2023-01-23, 03:50 | #1 |
Dec 2022
5×43 Posts |
LL pseudoprimes?
The Lucas-Lehmer test, with the standard starting value 4, can only work for numbers that are 7 mod 24 (from properties of Lucas sequences), a form possessed by all odd-exponent Mersennes. We can think of it, then, in the reverse fashion, by saying that any composite 7 mod 24 that divides the corresponding term of the Lucas sequence, as a pseudoprime to the test. Then the LL test says that no such pseudoprime is 2^n-1, and the LLR extension (which gave me the idea) that none is k*2^n-1 for k < 2^n. In fact, one can show it must be somewhat higher than that, but I've forgotten the details (which I didn't write down). Stringent requirements almost make one doubt that there could be any, but every test has some, and the analogue for the ordinary Lucas numbers has all the Fibonacci pseudoprimes that are 3 mod 4 (appears to be half of them).

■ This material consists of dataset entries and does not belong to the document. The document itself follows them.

Simulation summary

Q: What does RPA+ on r2SCAN's orbitals give for vacancy-assisted diffusion of substitutional Mg on Ga sites in GaP (charge state -4) (remark: The guest and the vacancy have formal charges of one sign, so they may repel, and be kept together only by the definition; In r2SCAN a form with the empty site further from the guest, or the host further rearranged, lies up to 0.3 eV below the lowest compact form; The r2SCAN search in 216 sites also met a path whose top is at only about 1.8 eV; this method missed its lab check)?
A: The three-dimensional diffusion barrier is 2.10 eV.

Task: estimate the HSE result for Cl diffusing interstitially in In2O3 (bixbyite, charge state +1) (remark: this method missed its lab check).
Answer: three-dimensional diffusion barrier 1.46 eV

Task: estimate the CCSD(T) embedded in RPA+ result for He diffusing interstitially in MgO (charge state 0) (remark: this method missed its lab check).
Answer: three-dimensional diffusion barrier 0.76 eV

Q: What does HSE give for vacancy-assisted diffusion of substitutional Sn on Al sites in Al2O3 (θ-phase, charge state -2) (remark: The r2SCAN search in the smaller supercell gave a path whose top lies 0.3 eV above this path's highest saddle in that same cell; this method missed its lab check)?
A: The activation energy for migration along [0 1 0] is 2.69 eV.

Task: estimate the RPA+ on HSE06's orbitals result for O diffusing interstitially in AlN (charge state -2) (remark: this method missed its lab check).
Answer: activation energy for migration in the (0 0 1) plane 1.24 eV

Task: estimate the HSE result for Te migration by the vacancy mechanism in C (space group Fd-3m) (diamond-cubic, on C's site, paired with a vacancy of C, charge 0) (remark: r2SCAN's barrier changed by -0.51 eV from the smaller supercell to the larger, so it may not be converged in the cell's size).
Answer: three-dimensional migration energy 10.85 eV

Q: What does r²SCAN give for vacancy-assisted diffusion of substitutional In on Hf sites in orthorhombic HfO2 (space group Pca21) (polar orthorhombic, charge state -5) (remark: The guest and the vacancy have formal charges of one sign, so they may repel, and be kept together only by the definition; The r2SCAN search in 96 sites also met a path whose top is at only about 2.2 eV)?
A: The (0 1 0) in-plane migration barrier is 2.73 eV, the highest solute-jump saddle-point energy Esp is 2.58 eV and the 3D migration energy Em (upper bound) is 3.95 eV.

Task: estimate the r²SCAN result for Co migration by the interstitial mechanism in SnO2 (space group P42/mnm) (rutile, charge +3) (remark: At the highest saddle the closed shell isn't the lowest electronic state; If the spin changes on the way, to 2 unpaired electrons, the barrier in r2SCAN could be as low as 1.11 eV; If the spin changes on the way, to 2 unpaired electrons, the barrier in HSE06 could be as low as 0.92 eV; If the spin changes on the way, to 4 unpaired electrons, the barrier in r2SCAN in the smaller cell could be as low as 1.18 eV).
Answer: migration barrier Em in the [0 0 1] direction 2.61 eV and 3D migration energy Em (upper bound) 3.12 eV

Q: What does HSE give for vacancy-assisted diffusion of substitutional S on O sites in Ga2O3 (β-phase, charge state +2) (remark: this method missed its lab check)?
A: The activation energy for migration along [0 1 0] is 2.11 eV.

Task: estimate the r²SCAN result for vacancy-assisted diffusion of substitutional Ni on Ca sites in cubic CaF2 (space group Fm-3m) (fluorite-type, charge state -2, unpaired electrons: 2).
Answer: three-dimensional migration energy 1.54 eV and highest solute-jump saddle-point energy Esp 1.47 eV

Q: What does HSE give for Cr diffusing interstitially in AlAs (charge state +1, unpaired electrons: 5)?
A: The three-dimensional migration energy is 0.71 eV.

Q: What does r2SCAN on a learned potential's paths give for Lu migration by the vacancy mechanism in Lu6Ge4O17 (space group P2/c) (charge: 3, path: the easiest)?
A: The Em is 1.75 eV.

An O atom (bonded to 2 In and 2 Zn; 2.84 Å from the defect) at an O vacancy (charge +2; the missing O was bonded to 2 In and 1 Ga; nearest metals In at 2.2 Å, Ga at 2.5 Å, Zn at 3.2 Å, Zn at 3.3 Å and In at 3.3 Å) in a-InGaZnO (In:Ga:Zn = 5:1:6) was studied in r²SCAN (remark: such values missed their lab check; a learned potential made the glass; includes a lasting rearrangement of the glass), where its ¹⁷O quadrupole coupling constant (C_Q) equals 3.02 MHz and its quadrupolar asymmetry parameter ηQ equals 0.85.
An O atom (bonded to 2 In and 1 Ga; 1.67 Å from the defect) at interstitial H (charge -1; as a hydroxyl; nearest metals Ga at 2.5 Å, Ga at 2.6 Å, In at 2.7 Å, In at 2.7 Å and In at 2.8 Å) in amorphous In-Ga-Zn oxide (In:Ga:Zn = 2:1:1) was studied in HSE06 on r2SCAN geometries (remark: such values missed their lab check; a learned potential made the glass; metals trap two of the electrons, and in HSE06 such forms are almost never as stable as charge +1; includes a lasting rearrangement of the glass), where its ¹⁷O quadrupole coupling constant (C_Q) equals 4.61 MHz.
An O atom (bonded to 1 In and 2 Zn; 3.11 Å from the defect) at interstitial H (charge -1; as a hydroxyl; nearest metals Zn at 2.2 Å, Zn at 2.3 Å, In at 2.5 Å, Zn at 2.7 Å and Zn at 2.9 Å) in a-InGaZnO (In:Ga:Zn = 1:1:4) was studied in LAK on r2SCAN geometries (remark: such values missed their lab check; a learned potential made the glass; metals trap two of the electrons, and in HSE06 such forms are almost never as stable as charge +1; includes a lasting rearrangement of the glass), where its ¹⁷O quadrupole coupling constant (C_Q) equals 3.46 MHz.
An O atom (bonded to 1 In and 2 Ga; 2.50 Å from the defect) at interstitial H (charge -1; as H on metal; nearest metals Ga at 1.8 Å, In at 2.0 Å, Ga at 2.8 Å, Ga at 3.0 Å and Ga at 3.2 Å) in amorphous In-Ga-Zn oxide (In:Ga:Zn = 2:3:1) was studied in LAK on r2SCAN geometries (remark: such values missed their lab check; a learned potential made the glass; usually not the lowest form at this charge), where its ¹⁷O quadrupole coupling constant (C_Q) equals 5.32 MHz.
An O atom (bonded to 1 In, 1 Ga and 1 Zn; 2.96 Å from the defect) at an O vacancy holding two H (charge +2; as one H on metal and a hydroxyl; the missing O was bonded to 1 In, 1 Ga and 1 Zn; nearest metals In at 2.0 Å, Ga at 2.0 Å, Zn at 2.5 Å, Zn at 2.9 Å and Ga at 2.9 Å) in a-InGaZnO4 obtained at a quenching rate of 3 K ps⁻¹ was studied in LAK on r2SCAN geometries (remark: such values missed their lab check; a learned potential made the glass), where its ¹⁷O quadrupole coupling constant (C_Q) equals 5.24 MHz.
Within r2SCAN with semicore states, an O atom (bonded to 3 In and 1 Ga at 1.83 to 2.49 Å) in amorphous In-Ga-Zn oxide (In:Ga:Zn = 2:2:1) (defect-free, quenched sample 8) (remark: such values missed their lab check; a learned potential made the glass; the sign means little, as η is near 1) is found to have a ¹⁷O quadrupole coupling constant (C_Q) of -2.76 MHz.
Within r2SCAN with semicore states, an O atom (bonded to 2 Ga and 1 Zn at 1.85 to 1.99 Å) in a-InGaZnO (In:Ga:Zn = 2:1:2) (undefected host, quenched structure no. 3) (remark: such values missed their lab check; a learned potential made the glass) is found to have a ¹⁷O quadrupole coupling constant (C_Q) of 3.80 MHz.
An O atom (bonded to 1 In and 2 Ga at 1.82 to 2.20 Å) in a-InGaZnO (In:Ga:Zn = 3:1:2) (undefected host, quenched structure no. 7) was studied in LAK on r2SCAN geometries (remark: such values missed their lab check; a learned potential made the glass), where its ¹⁷O quadrupole coupling constant (C_Q) equals 4.52 MHz.
Within HSE06 on r2SCAN geometries, an O atom (bonded to 2 In and 1 Ga; 2.68 Å from the defect) at an O vacancy holding two H (charge 0; as two H on metals; the missing O was bonded to 1 In and 2 Ga; nearest metals Ga at 1.8 Å, In at 2.1 Å, Ga at 2.9 Å, Ga at 3.0 Å and Ga at 3.3 Å) in amorphous In-Ga oxide (In:Ga = 1:1) (remark: such values missed their lab check; a learned potential made the glass; includes a lasting rearrangement of the glass) is found to have a ¹⁷O quadrupole coupling constant (C_Q) of 4.53 MHz.
An O atom (bonded to 1 In and 3 Zn at 1.97 to 2.15 Å) in a-InZnO (In:Zn = 1:5) (undefected host, quenched structure no. 2) was studied in r²SCAN (remark: such values missed their lab check; a learned potential made the glass), where its ¹⁷O quadrupole coupling constant (C_Q) equals 2.72 MHz and its quadrupolar asymmetry parameter ηQ equals 0.84.
Within HSE06 on r2SCAN geometries, an O atom (bonded to 3 In; 3.48 Å from the defect) at interstitial H (charge +1; as a hydroxyl; nearest metals In at 2.7 Å, In at 2.7 Å, In at 2.8 Å, In at 3.1 Å and In at 3.3 Å) in am-In2O3 (remark: such values missed their lab check; a learned potential made the glass; includes a lasting rearrangement of the glass) is found to have a ¹⁷O quadrupole coupling constant (C_Q) of 4.04 MHz.
An O atom (bonded to 4 In; 2.89 Å from the defect) at an O vacancy holding two H (charge 0; as two H on metals; the missing O was bonded to 3 In and 1 Zn; nearest metals In at 2.1 Å, In at 2.1 Å, In at 2.1 Å, In at 3.3 Å and In at 3.8 Å) in a-InGaZnO (In:Ga:Zn = 4:1:1) was studied in HSE06 on r2SCAN geometries (remark: such values missed their lab check; a learned potential made the glass; includes a lasting rearrangement of the glass), where its ¹⁷O quadrupole coupling constant (C_Q) equals 1.86 MHz.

So any pseudoprime can be defined best as a composite number 7 mod 24 dividing the (n+1)/8'th term of A011943 or its double which is V(14,1) (the numbers in the LL test are the powers of two in that sequence). I was writing a program to search for such pseudoprimes to 2^32; it is not complete and I am sorry to say that defending myself from attacks on this forum seems to have for the present robbed me of the energy to complete it, though I think I have figured out how. So I am posting now to see if anyone else has had any interest in the idea or knows of any such pseudoprime. |
2023-01-23, 12:07 | #2 |
Dec 2022
5·43 Posts |
I did write that last part to get it working and the program, which verified itself by correctly getting zero residues for every prime 7 mod 24, obtained 60 composite pseudoprimes to 2^32. The smallest is over a million; only two have more than 2 prime factors and those, 31*223*607 and 31*607*1567, both divide the 28th term.